Chris Wainwright Award For Climate Change

Fausto Podavini

First Place

AND I WILL MAKE THE RIVER DRY

Turkana lake - Kenya

The Turkana Lake, is the biggest permanent lake in a desert landscape, and it’s also the biggest alkaline lake in the whole world. As it’s a closed dock, all the water that flows into it evaporates due to the high temperatures present in the area, always increasing also due to the climate changes. The Turkana County, where the lake is located, it’s one of the poorest of Kenya. It’s a semi-arid region that often fights against drought and that takes the biggest part of its supplying from the Turkana Lake. This region has a population of 1.2 million people, the majority of which are fishermen. The Turkana Lake is fed by a single tributary, the Omo River that is born and crosses the homonym valley in Ethiopia. It’s in this context that the huge amount of water, required by existing projects in Ethiopia and that exploit the Omo River, such as the Gibe III dam (the highest dam ever built in all of Africa), and by the cotton and sugar cane plantations, threatens to significantly reduce water levels in the Turkana Lake with the risk of make it disappear completely and to put on its knees the echo-system of the region with economic and social consequences on the indigenous populations.

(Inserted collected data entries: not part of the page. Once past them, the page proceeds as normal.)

First-principles data

[PBE0] orthorhombic Ga2Se2SrTe2 (space group Cccm), cell parameters taken from BaGa2Se2Te2: theoretical direct band gap = 2.670 eV
[DFT (PBEsol)] orthorhombic AlInS2 (space group Pnma): CBM effective mass = 0.24 m0
[RPA@r2SCAN] tetragonal AlPRu2 (space group P4/mmm): formation energy from the elements = -0.55 eV/atom
[LDA (VWN)] trigonal Al2BaCaHg2 (space group P-3m1): DOS near EF (about ±0.2 eV) = 0.430 states/eV per atom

When NbAu2(10-11) on InSb(110) is calculated with r2SCAN+rVV10, the shortest interatomic distance across the interface is 2.63 Å and the interfacial dipole is 0.590 eV.
We ran r2SCAN+rVV10 on TbHg(100) on cubic PbTiO3(100) and found that its shortest interatomic distance across the interface is 2.29 Å and its interfacial dipole is -0.233 eV.
We ran r2SCAN+rVV10 on C2/m NbAs2(20-1) on I4/mmm Li2CN2(100) and found that its shortest interatomic distance across the interface is 2.18 Å and its interfacial dipole is 1.61 eV.
When RuB2(100) on MgH2(100), coincidence cell 2 is calculated with r2SCAN+rVV10, the shortest interatomic distance across the interface is 1.22 Å and the interfacial dipole is 1.24 eV.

Compound	Space group	Case	experiment	Method	Remark	Result
trigonal CoCu5Sn6	P-3m1, No. 164	+2% uniaxial strain along [1-100], other dimensions held	-	PET-OMat-S (machine-learned potential)	-	energy relative to the unstrained cell 2.597 meV/atom; uniaxial stress, positive in tension 2.107 GPa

The fishermen complain the lake is not as populated as it used to be a few years ago. Fish is less and less and the shores of the Turkana Lake are shrinking, creating big fields of sand between the lake and the villages. Following the decision made by independent hydrologists, once the development projects in Ethiopia will be completed, the waters of the Turkana Lake will drop some 20 meters. Turkana is a disappearing lake.